_Prompt_.
Which lines of the data below contain "primitive"? Please show them all.

_Stored data_.

AgReS4 (Fd-3m)

AgReS4 was derived from CsReO4 (I41/amd) by replacing O by S, then replacing Cs by Ag.

The geometry is from PBE (Quantum ESPRESSO, 50 Ry cutoff) under symmetry constraints. Single-point runs followed with the hybrid PBE0@PBE (GPAW).

Computing times, on virtual CPUs of a shared server
Method | k-points | One run
PBE (Quantum ESPRESSO) | 4×4×4 | 2.9 min on 8 CPUs
r2SCAN (VASP) | 4×4×4 | not given
PBE0@PBE (GPAW) | 2×2×2 | not given
One run is the wall time to compute the 12-atom cell from scratch, at fixed geometry with those k-points, plus any analysis of its bands, orbitals and charges, which differs between methods.

The cell's proportions changed by 98% as it relaxed. A machine-learned potential finds that this structure, once disturbed, distorts and gains at least 99 meV per atom. Spin-orbit coupling is left out of the properties listed below, though the crystal holds Re. The formation energy's elemental references include the S8 molecule.

The crystal is cubic (Fd-3m). Its primitive cell in extended XYZ format, in Å:
12
Lattice="0 -7.6753 0 -7.6753 0 0 3.8376 -3.8376 -5.4279" pbc="T T T"
S 0 -5.592 -1.474
S 1.754 -7.675 -4.188
S -1.754 -7.675 -4.188
S -3.838 -2.083 -1.24
S -3.838 -5.592 -1.24
S -1.754 -3.838 -3.954
S 1.754 -3.838 -3.954
S 0 -2.083 -1.474
Ag -3.838 -7.675 -2.714
Ag 0 0 0
Re -3.838 -3.838 0
Re 0 -3.838 -2.714

Re has 4 S at 2.15 Å; Ag has 4 S at 2.55 Å.

Property | PBE | PBE0@PBE
Band gap (eV) | 1.34 | 2.69
Formation energy (eV/atom) | −0.017 | n/a
Volume per atom (Å³) | 26.65 | n/a

In PBE the gap is nearly direct; the valence edge is mainly S p; the conduction edge is mainly Re d and S p. The machine-learned potential SevenNet-0 has no result, as it relaxes the crystal to another structure.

Orthorhombic CoNi5Si6 from first principles

The starting structure is that of NiSi (Pmmn), with 1/6 of the Ni replaced by Co in one ordered arrangement.

How was it computed?
Our DFT code relaxed the cell in PBEsol, with our DFT code's soft PAW datasets, plane waves to 420 eV, Gaussian smearing of 0.1 eV. A copy was also relaxed with the hybrid HSE06 (our DFT code) and the machine-learned potential PET-OMat-S.

Computing times, on virtual CPUs of a shared AMD EPYC server
Method | k-points | One run
PBEsol (our DFT code) | 10×9×2 | 67 s on 1 CPU
r2SCAN (our DFT code) | 10×9×2 | 70 s on 1 CPU
mBEEF (VASP) | 10×9×2 | not given
HSE06 (our DFT code) | 10×9×2 | 89 s on 4 CPUs
PET-OMat-S | n/a | under 1 s on 1 CPU
One run is the wall time to compute the 12-atom cell from scratch, at fixed geometry with those k-points, plus any analysis of its bands, orbitals and charges, which differs between methods.

PBEsol: This metal's shear constants change too much with the k-mesh or smearing to give. The properties listed below are for a state with no moment on Co or Ni. HSE06 tends to make a metal's bands too wide and its moments too large, so a GGA is often nearer to measurement. The density of states is a broadened average over interpolated bands, and can be 20% or more from the value at the Fermi level itself.

What does the calculation predict?
Method | Formation energy (eV/atom) | Volume per atom (Å³) | Bulk modulus (GPa) | Density of states within 0.4 eV of E_F (states/eV per atom)
PBEsol | −0.558 | 11.23 | 191 | 0.28
HSE06 | −0.452 | 11.20 | n/a | 0.15
PET-OMat-S | −0.458 | 11.52 | 182 | n/a

It has no band gap in PBEsol, and the states at the Fermi level are mainly Ni d and Co d. It has none in HSE06 either. The hybrid HSE12s+SOC in our DFT code has no result, as it relaxes the crystal to another structure.

What is known of its stability?
At 0 K, PBEsol finds no imaginary vibration at the zone centre, though PET-OMat-S finds it unstable, with imaginary vibration in a supercell of 48 atoms (down to 55i cm⁻¹).

Where are the atoms?
The crystal is orthorhombic (Pmm2). Its primitive cell in POSCAR format:
CoNi5Si6
1.0
2.9525 0 0
0 3.2567 0
0 0 14.0177
Si Co Ni
6 1 5
Direct
0 0 0.053
0.5 0.5 0.2827
0 0 0.3875
0.5 0.5 0.6118
0 0 0.7187
0.5 0.5 0.9471
0.5 0.5 0.4458
0 0 0.2177
0.5 0.5 0.1139
0 0 0.5548
0 0 0.8855
0.5 0.5 0.7814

_Solution for this exercise_.
The crystal is cubic (Fd-3m). Its primitive cell in extended XYZ format, in Å:
The crystal is orthorhombic (Pmm2). Its primitive cell in POSCAR format:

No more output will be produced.